** SUPPLIED PASSAGE **

In other words, we should be able to write (and test!) the rest of the app’s code without knowing any of the above. And when we do learn the answers to the above, nothing we’ve already written should have to change.

That means the code production phase can begin before the designers finish designing and before stakeholders have decided on third party technologies to use. So, good architecture allows delayed decisions. (And flexibility to reverse any such decision without causing a massive code fallout).

Our project’s architecture diagram

Here’s a first stab at fitting our planet spotters’ app into Google’s topology.

Data layer

We will have a repository for the Planet data, and two data sources: one for the local cache and one for remote data.

UI layer

There will be two state holders, one for the planets list page and the other for the add planet page. Each page will also have its set of UI elements, written using a technology which can, for now, remain TBD.

** PROBLEM TO WORK ON **
Decide whether each of these statements agrees with the text about the planet spotters' app. For each one, reply yes or no and quote the words that settle it.
1. Code production has to wait until the designers have finished designing.
2. The Planet data will have two data sources.
3. The planets list page and the add planet page will share a single state holder.

** RECORDED DATA **
Calculations on ScGaAlN3 (space group P3m1) with PBEsol yield an elastic constant C13 of 93.93 GPa, an elastic constant C33 of 504.9 GPa, an elastic constant C44 of 118.4 GPa, a Poisson's ratio (Hill average) of 0.244, a longitudinal speed of sound in a polycrystal of 8.947 km/s and a transverse speed of sound in a polycrystal of 5.204 km/s. Calculations on Al4SSeTe2 (space group P3m1) with PBE+D3(BJ) yield an elastic constant C13 of 11.57 GPa, an elastic constant C33 of 33.43 GPa, an elastic constant C44 of 9.38 GPa and a Poisson's ratio (Hill average) of 0.250.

** EXERCISE RESPONSE **
1. No: "the code production phase can begin before the designers finish designing"
2. Yes: "We will have a repository for the Planet data, and two data sources: one for the local cache and one for remote data."
3. No: "There will be two state holders, one for the planets list page and the other for the add planet page."